Abstract

Predicting failures in Hard Disk Drives (HDD) is a major challenge that has been faced by both industry and academy in recent years. Being able to predict failure events may incur in avoiding data losses and also improve service availability. Among all failure prediction strategies, the health degree prediction is one of the most popular. The task of health degree prediction consists of, given a finite set of health states that are related to the degradation of the equipment, estimate which state reflects the actual degradation of the equipment. This problem is usually modeled as a classification task. Although many health degree prediction methods have been proposed, some practical details regarding this prediction task have been neglected in previous works. In this work we tackle two of these aspects: the ordinal nature of the problem and the different costs associated with miss-classifications. The problem can be considered as ordinal since classifying a HDD in a health level that is far from is true health level shall be more penalized than classifying in a near health level, thus a classical classification framework is not recommended.

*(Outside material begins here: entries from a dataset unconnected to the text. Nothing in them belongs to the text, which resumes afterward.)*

Computed values

With r²SCAN, we obtain for ScCu4 (#87) a volume per atom of 13.2 Å3/atom.
Calculations on Sr2RuCuN (#123) with r²SCAN yield a bulk elastic modulus of 71 GPa.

| Crystal | Symmetry | Case | Functional | Remark | Substitution energy [eV] |
|---|---|---|---|---|---|
| La3YO6 | P3m1 | F substituting for O (site 3 of 6), 1 in 18 | DFT-LDA | - | 0.93 |
| InGaPAs | P-4m2 | Mg dopant on a Ga site, biaxially strained by +1.5% in the ordered crystal's own (001) plane, 1 out of 8 | PET-OMAD-S (machine-learned potential) | - | 0.12 |
| GeC7 | P-43m | Sn substituting for Ge, 1 in 8 | r²SCAN | doubtful | 5.44 |
| ordered In<sub>0.5</sub>Al<sub>0.5</sub>P | P-4m2 | Cd dopant on an Al site, 1 of 8 replaced | LAK | doubtful: it includes the strain energy of another functional's geometry | 1.99 |
| AgCuAl6 | Pmmm | Ni substituting for Cu, 1 in 4 | vdW-DF | doubtful: it includes the strain energy of another functional's geometry | -0.58 |
| ordered Ga<sub>0.5</sub>Al<sub>1.5</sub>O<sub>3</sub> | P1 | Si dopant on an Al site (site 2 of 3), 1 of 9 replaced | optB88-vdW | doubtful: it includes the strain energy of another functional's geometry | 4.05 |
| LiRhF<sub>6</sub> | R-3 | Ir dopant on a Rh site, 1 of 4 replaced | GGA-PBEsol | doubtful: it includes the strain energy of another functional's geometry | -0.73 |
| diamond (C) | - | substitutional Si, 1 of 54 replaced | PET-MAD-S 1.6+D3(BJ) (machine-learned potential) | - | 4.34 |
| NbC | I4/mmm | B dopant on a C site, +1.6% (001) epitaxial strain, dopant fraction 1/16 | vdW-DF-C09 | doubtful: it includes the strain energy of another functional's geometry | 0.09 |
| K4PCl | R-3m | S substituting for P, 1 in 4 | GGA-PBEsol | - | -2.25 |
| MgZn<sub>2</sub>O<sub>3</sub> | P3m1 | Al dopant on a Zn site (site 3 of 4), 1 of 12 replaced | PET-OMat-S (machine-learned potential) | - | -2.66 |
| ordered In<sub>0.25</sub>Ga<sub>0.75</sub>Se | P3m1 | Fe dopant on a Ga site (site 2 of 3), 1 of 12 replaced | SevenNet-0+D3(BJ) (machine-learned potential) | - | 1.66 |
| ordered Sc<sub>0.5</sub>Al<sub>0.5</sub>N | C2/m | S dopant on a N site (next to 3 Al and 3 Sc), 1 of 24 replaced | r²SCAN | - | 2.51 |
| HfZrTiSe6 | P3m1 | Sc substituting for Hf, 1 in 4 | optB88-vdW | doubtful: it includes the strain energy of another functional's geometry | -0.05 |
| MgZnSiO4 | Imma | Al substituting for Si, 1 in 8 | PET-OMat-S (machine-learned potential) | - | -0.39 |
| NiO | R-3m | N substituting for O, 1 in 14 | GGA-PBEsol | - | 2.38 |
| Ge3SSeTe | Cm, #8 | point defect Ag_Ge (next to 3 Se and 3 Te), 1-in-12 doping, with -1.5% equibiaxial strain parallel to (11-20) | GGA-PBE | - | 0.36 |
| Se | P3121 | Si substituting for Se, 1 in 27 | PBE+D3(BJ) | - | 0.39 |
| PtPdSi<sub>2</sub> | P2<sub>1</sub>/m | Fe dopant on a Pd site, biaxially strained by -3% in the ordered crystal's own (010) plane, 1 out of 8 | r²SCAN | doubtful: it includes the strain energy of another functional's geometry | 0.41 |
| AuGaAl | R-3m | Pt dopant on an Au site, 1 of 8 replaced | PET-MAD-S 1.6 (machine-learned potential) | - | -1.45 |
| ordered Sc<sub>0.75</sub>In<sub>0.25</sub>N | P4/mmm | Si dopant on an In site, 1 of 4 replaced | GGA-PBEsol | - | -1.23 |
| Y<sub>2</sub>Te<sub>5</sub> | P2<sub>1</sub>/m | Se dopant on a Te site (site 4 of 5), 1 of 20 replaced | SevenNet-0 (machine-learned potential) | doubtful: it includes the strain energy of another functional's geometry | -0.38 |
| ordered Al<sub>0.75</sub>Ga<sub>0.25</sub>N | Pm-3m | Mg dopant on a Ga site, 1 of 4 replaced | DFT-LDA | doubtful: it includes the strain energy of another functional's geometry | -0.24 |
| BeCd3Zn2S6 | P3m1 | Bi substituting for Cd (site 1 of 3), 1 in 9 | PET-OMat-S (machine-learned potential) | - | 2.13 |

The different costs associated with mis-classifications are related to the fact that early predictions are preferred than late prediction since the later can result in failures. Such aspects are considered in a framework based on Deep Recurrent Neural Networks (DRNN). The choice of DRNN is given its remarkable performances in many applications including HDDs failure prediction. The resulting methods outperformed state-of-the-art approaches in a metric that consider the new aspects that motivated our proposal.